Task objective: Please repeat the listing below in its entirety, exactly.

Given data:
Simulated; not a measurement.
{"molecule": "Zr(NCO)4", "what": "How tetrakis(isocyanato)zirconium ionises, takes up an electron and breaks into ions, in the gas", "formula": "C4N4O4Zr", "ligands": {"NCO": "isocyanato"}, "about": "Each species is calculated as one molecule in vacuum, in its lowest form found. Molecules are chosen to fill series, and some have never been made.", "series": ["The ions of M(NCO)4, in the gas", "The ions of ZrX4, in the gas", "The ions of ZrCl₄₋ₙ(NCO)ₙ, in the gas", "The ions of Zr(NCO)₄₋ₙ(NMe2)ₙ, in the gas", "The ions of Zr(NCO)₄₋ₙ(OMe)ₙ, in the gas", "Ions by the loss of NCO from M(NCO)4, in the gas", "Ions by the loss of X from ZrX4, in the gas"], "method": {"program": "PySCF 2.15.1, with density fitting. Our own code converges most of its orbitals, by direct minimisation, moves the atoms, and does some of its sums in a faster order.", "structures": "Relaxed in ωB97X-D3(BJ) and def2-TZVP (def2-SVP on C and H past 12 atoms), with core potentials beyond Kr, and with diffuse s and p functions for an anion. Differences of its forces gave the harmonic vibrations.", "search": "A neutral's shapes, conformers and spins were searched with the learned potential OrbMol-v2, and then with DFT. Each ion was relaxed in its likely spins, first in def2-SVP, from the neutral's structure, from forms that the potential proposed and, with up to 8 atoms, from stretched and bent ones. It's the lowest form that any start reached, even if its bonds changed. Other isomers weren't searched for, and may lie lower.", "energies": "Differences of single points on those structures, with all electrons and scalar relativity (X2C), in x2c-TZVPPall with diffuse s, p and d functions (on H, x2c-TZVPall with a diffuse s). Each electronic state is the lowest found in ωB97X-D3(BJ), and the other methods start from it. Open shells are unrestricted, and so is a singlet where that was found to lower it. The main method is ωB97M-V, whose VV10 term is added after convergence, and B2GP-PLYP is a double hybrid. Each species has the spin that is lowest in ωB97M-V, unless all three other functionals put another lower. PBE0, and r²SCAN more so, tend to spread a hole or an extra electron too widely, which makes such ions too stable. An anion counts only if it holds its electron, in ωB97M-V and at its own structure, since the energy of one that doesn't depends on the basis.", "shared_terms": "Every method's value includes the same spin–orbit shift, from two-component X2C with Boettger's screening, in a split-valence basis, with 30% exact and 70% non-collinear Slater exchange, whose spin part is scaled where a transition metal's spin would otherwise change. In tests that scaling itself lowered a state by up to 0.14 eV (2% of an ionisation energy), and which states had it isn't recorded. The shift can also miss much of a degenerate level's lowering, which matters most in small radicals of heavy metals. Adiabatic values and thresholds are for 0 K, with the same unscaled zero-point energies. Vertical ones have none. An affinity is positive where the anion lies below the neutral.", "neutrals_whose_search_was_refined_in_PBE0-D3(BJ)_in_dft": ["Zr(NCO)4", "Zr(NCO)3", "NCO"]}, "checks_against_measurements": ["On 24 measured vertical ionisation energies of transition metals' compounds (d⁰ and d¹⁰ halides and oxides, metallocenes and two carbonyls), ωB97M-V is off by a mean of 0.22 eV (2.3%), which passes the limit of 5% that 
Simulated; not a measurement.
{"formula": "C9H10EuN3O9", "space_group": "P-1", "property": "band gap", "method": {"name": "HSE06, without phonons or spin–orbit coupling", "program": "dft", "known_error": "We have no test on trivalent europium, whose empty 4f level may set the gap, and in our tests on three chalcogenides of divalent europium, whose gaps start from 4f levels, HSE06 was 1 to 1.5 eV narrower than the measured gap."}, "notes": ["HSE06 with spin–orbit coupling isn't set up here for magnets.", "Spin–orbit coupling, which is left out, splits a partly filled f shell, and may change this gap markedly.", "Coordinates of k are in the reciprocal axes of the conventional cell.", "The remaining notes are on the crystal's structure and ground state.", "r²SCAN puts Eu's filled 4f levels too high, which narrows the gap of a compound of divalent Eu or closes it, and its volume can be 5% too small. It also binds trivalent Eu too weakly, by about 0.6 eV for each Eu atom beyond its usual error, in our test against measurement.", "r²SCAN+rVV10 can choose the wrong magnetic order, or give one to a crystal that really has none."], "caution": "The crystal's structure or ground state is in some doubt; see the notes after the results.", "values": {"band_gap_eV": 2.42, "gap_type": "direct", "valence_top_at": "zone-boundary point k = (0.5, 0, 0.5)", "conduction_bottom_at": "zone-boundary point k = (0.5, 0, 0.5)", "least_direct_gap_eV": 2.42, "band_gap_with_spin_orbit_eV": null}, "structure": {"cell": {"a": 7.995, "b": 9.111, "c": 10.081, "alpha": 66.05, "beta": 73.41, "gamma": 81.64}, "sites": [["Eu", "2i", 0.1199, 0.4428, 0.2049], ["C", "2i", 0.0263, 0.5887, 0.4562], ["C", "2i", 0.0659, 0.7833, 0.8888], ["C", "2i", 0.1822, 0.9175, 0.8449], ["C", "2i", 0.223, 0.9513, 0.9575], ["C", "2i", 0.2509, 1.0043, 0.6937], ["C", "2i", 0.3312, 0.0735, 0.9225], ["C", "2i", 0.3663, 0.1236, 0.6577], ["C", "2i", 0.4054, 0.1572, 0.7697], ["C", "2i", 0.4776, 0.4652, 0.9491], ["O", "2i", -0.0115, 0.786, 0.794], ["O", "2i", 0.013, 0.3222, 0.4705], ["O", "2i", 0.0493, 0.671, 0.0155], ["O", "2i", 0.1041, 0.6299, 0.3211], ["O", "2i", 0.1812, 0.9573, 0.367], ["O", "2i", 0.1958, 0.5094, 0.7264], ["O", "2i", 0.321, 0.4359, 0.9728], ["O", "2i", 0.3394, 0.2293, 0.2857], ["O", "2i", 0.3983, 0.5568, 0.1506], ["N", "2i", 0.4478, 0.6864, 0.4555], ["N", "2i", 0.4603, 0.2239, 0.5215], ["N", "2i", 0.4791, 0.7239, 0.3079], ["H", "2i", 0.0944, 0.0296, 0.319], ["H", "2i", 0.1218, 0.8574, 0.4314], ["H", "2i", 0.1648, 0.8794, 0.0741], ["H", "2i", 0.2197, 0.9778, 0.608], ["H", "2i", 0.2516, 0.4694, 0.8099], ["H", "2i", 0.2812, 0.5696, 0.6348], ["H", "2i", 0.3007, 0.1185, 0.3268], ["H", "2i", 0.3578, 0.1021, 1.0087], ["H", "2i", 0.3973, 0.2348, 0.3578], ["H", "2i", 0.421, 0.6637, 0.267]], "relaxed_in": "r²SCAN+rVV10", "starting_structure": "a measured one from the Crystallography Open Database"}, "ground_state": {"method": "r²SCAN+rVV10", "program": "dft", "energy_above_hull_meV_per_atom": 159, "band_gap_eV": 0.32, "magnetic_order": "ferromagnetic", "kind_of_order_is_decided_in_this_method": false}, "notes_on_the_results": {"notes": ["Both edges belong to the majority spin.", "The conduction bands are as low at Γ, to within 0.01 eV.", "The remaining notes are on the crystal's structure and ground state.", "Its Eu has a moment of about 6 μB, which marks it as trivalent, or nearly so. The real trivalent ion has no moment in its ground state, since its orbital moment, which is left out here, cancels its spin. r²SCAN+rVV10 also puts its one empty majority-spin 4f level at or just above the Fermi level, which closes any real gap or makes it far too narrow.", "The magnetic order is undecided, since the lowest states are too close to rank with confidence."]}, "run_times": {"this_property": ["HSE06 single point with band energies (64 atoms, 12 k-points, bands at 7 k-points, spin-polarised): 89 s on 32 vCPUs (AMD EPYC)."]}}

Output for this task:
Simulated; not a measurement.
{"molecule": "Zr(NCO)4", "what": "How tetrakis(isocyanato)zirconium ionises, takes up an electron and breaks into ions, in the gas", "formula": "C4N4O4Zr", "ligands": {"NCO": "isocyanato"}, "about": "Each species is calculated as one molecule in vacuum, in its lowest form found. Molecules are chosen to fill series, and some have never been made.", "series": ["The ions of M(NCO)4, in the gas", "The ions of ZrX4, in the gas", "The ions of ZrCl₄₋ₙ(NCO)ₙ, in the gas", "The ions of Zr(NCO)₄₋ₙ(NMe2)ₙ, in the gas", "The ions of Zr(NCO)₄₋ₙ(OMe)ₙ, in the gas", "Ions by the loss of NCO from M(NCO)4, in the gas", "Ions by the loss of X from ZrX4, in the gas"], "method": {"program": "PySCF 2.15.1, with density fitting. Our own code converges most of its orbitals, by direct minimisation, moves the atoms, and does some of its sums in a faster order.", "structures": "Relaxed in ωB97X-D3(BJ) and def2-TZVP (def2-SVP on C and H past 12 atoms), with core potentials beyond Kr, and with diffuse s and p functions for an anion. Differences of its forces gave the harmonic vibrations.", "search": "A neutral's shapes, conformers and spins were searched with the learned potential OrbMol-v2, and then with DFT. Each ion was relaxed in its likely spins, first in def2-SVP, from the neutral's structure, from forms that the potential proposed and, with up to 8 atoms, from stretched and bent ones. It's the lowest form that any start reached, even if its bonds changed. Other isomers weren't searched for, and may lie lower.", "energies": "Differences of single points on those structures, with all electrons and scalar relativity (X2C), in x2c-TZVPPall with diffuse s, p and d functions (on H, x2c-TZVPall with a diffuse s). Each electronic state is the lowest found in ωB97X-D3(BJ), and the other methods start from it. Open shells are unrestricted, and so is a singlet where that was found to lower it. The main method is ωB97M-V, whose VV10 term is added after convergence, and B2GP-PLYP is a double hybrid. Each species has the spin that is lowest in ωB97M-V, unless all three other functionals put another lower. PBE0, and r²SCAN more so, tend to spread a hole or an extra electron too widely, which makes such ions too stable. An anion counts only if it holds its electron, in ωB97M-V and at its own structure, since the energy of one that doesn't depends on the basis.", "shared_terms": "Every method's value includes the same spin–orbit shift, from two-component X2C with Boettger's screening, in a split-valence basis, with 30% exact and 70% non-collinear Slater exchange, whose spin part is scaled where a transition metal's spin would otherwise change. In tests that scaling itself lowered a state by up to 0.14 eV (2% of an ionisation energy), and which states had it isn't recorded. The shift can also miss much of a degenerate level's lowering, which matters most in small radicals of heavy metals. Adiabatic values and thresholds are for 0 K, with the same unscaled zero-point energies. Vertical ones have none. An affinity is positive where the anion lies below the neutral.", "neutrals_whose_search_was_refined_in_PBE0-D3(BJ)_in_dft": ["Zr(NCO)4", "Zr(NCO)3", "NCO"]}, "checks_against_measurements": ["On 24 measured vertical ionisation energies of transition metals' compounds (d⁰ and d¹⁰ halides and oxides, metallocenes and two carbonyls), ωB97M-V is off by a mean of 0.22 eV (2.3%), which passes the limit of 5% that 
Simulated; not a measurement.
{"formula": "C9H10EuN3O9", "space_group": "P-1", "property": "band gap", "method": {"name": "HSE06, without phonons or spin–orbit coupling", "program": "dft", "known_error": "We have no test on trivalent europium, whose empty 4f level may set the gap, and in our tests on three chalcogenides of divalent europium, whose gaps start from 4f levels, HSE06 was 1 to 1.5 eV narrower than the measured gap."}, "notes": ["HSE06 with spin–orbit coupling isn't set up here for magnets.", "Spin–orbit coupling, which is left out, splits a partly filled f shell, and may change this gap markedly.", "Coordinates of k are in the reciprocal axes of the conventional cell.", "The remaining notes are on the crystal's structure and ground state.", "r²SCAN puts Eu's filled 4f levels too high, which narrows the gap of a compound of divalent Eu or closes it, and its volume can be 5% too small. It also binds trivalent Eu too weakly, by about 0.6 eV for each Eu atom beyond its usual error, in our test against measurement.", "r²SCAN+rVV10 can choose the wrong magnetic order, or give one to a crystal that really has none."], "caution": "The crystal's structure or ground state is in some doubt; see the notes after the results.", "values": {"band_gap_eV": 2.42, "gap_type": "direct", "valence_top_at": "zone-boundary point k = (0.5, 0, 0.5)", "conduction_bottom_at": "zone-boundary point k = (0.5, 0, 0.5)", "least_direct_gap_eV": 2.42, "band_gap_with_spin_orbit_eV": null}, "structure": {"cell": {"a": 7.995, "b": 9.111, "c": 10.081, "alpha": 66.05, "beta": 73.41, "gamma": 81.64}, "sites": [["Eu", "2i", 0.1199, 0.4428, 0.2049], ["C", "2i", 0.0263, 0.5887, 0.4562], ["C", "2i", 0.0659, 0.7833, 0.8888], ["C", "2i", 0.1822, 0.9175, 0.8449], ["C", "2i", 0.223, 0.9513, 0.9575], ["C", "2i", 0.2509, 1.0043, 0.6937], ["C", "2i", 0.3312, 0.0735, 0.9225], ["C", "2i", 0.3663, 0.1236, 0.6577], ["C", "2i", 0.4054, 0.1572, 0.7697], ["C", "2i", 0.4776, 0.4652, 0.9491], ["O", "2i", -0.0115, 0.786, 0.794], ["O", "2i", 0.013, 0.3222, 0.4705], ["O", "2i", 0.0493, 0.671, 0.0155], ["O", "2i", 0.1041, 0.6299, 0.3211], ["O", "2i", 0.1812, 0.9573, 0.367], ["O", "2i", 0.1958, 0.5094, 0.7264], ["O", "2i", 0.321, 0.4359, 0.9728], ["O", "2i", 0.3394, 0.2293, 0.2857], ["O", "2i", 0.3983, 0.5568, 0.1506], ["N", "2i", 0.4478, 0.6864, 0.4555], ["N", "2i", 0.4603, 0.2239, 0.5215], ["N", "2i", 0.4791, 0.7239, 0.3079], ["H", "2i", 0.0944, 0.0296, 0.319], ["H", "2i", 0.1218, 0.8574, 0.4314], ["H", "2i", 0.1648, 0.8794, 0.0741], ["H", "2i", 0.2197, 0.9778, 0.608], ["H", "2i", 0.2516, 0.4694, 0.8099], ["H", "2i", 0.2812, 0.5696, 0.6348], ["H", "2i", 0.3007, 0.1185, 0.3268], ["H", "2i", 0.3578, 0.1021, 1.0087], ["H", "2i", 0.3973, 0.2348, 0.3578], ["H", "2i", 0.421, 0.6637, 0.267]], "relaxed_in": "r²SCAN+rVV10", "starting_structure": "a measured one from the Crystallography Open Database"}, "ground_state": {"method": "r²SCAN+rVV10", "program": "dft", "energy_above_hull_meV_per_atom": 159, "band_gap_eV": 0.32, "magnetic_order": "ferromagnetic", "kind_of_order_is_decided_in_this_method": false}, "notes_on_the_results": {"notes": ["Both edges belong to the majority spin.", "The conduction bands are as low at Γ, to within 0.01 eV.", "The remaining notes are on the crystal's structure and ground state.", "Its Eu has a moment of about 6 μB, which marks it as trivalent, or nearly so. The real trivalent ion has no moment in its ground state, since its orbital moment, which is left out here, cancels its spin. r²SCAN+rVV10 also puts its one empty majority-spin 4f level at or just above the Fermi level, which closes any real gap or makes it far too narrow.", "The magnetic order is undecided, since the lowest states are too close to rank with confidence."]}, "run_times": {"this_property": ["HSE06 single point with band energies (64 atoms, 12 k-points, bands at 7 k-points, spin-polarised): 89 s on 32 vCPUs (AMD EPYC)."]}}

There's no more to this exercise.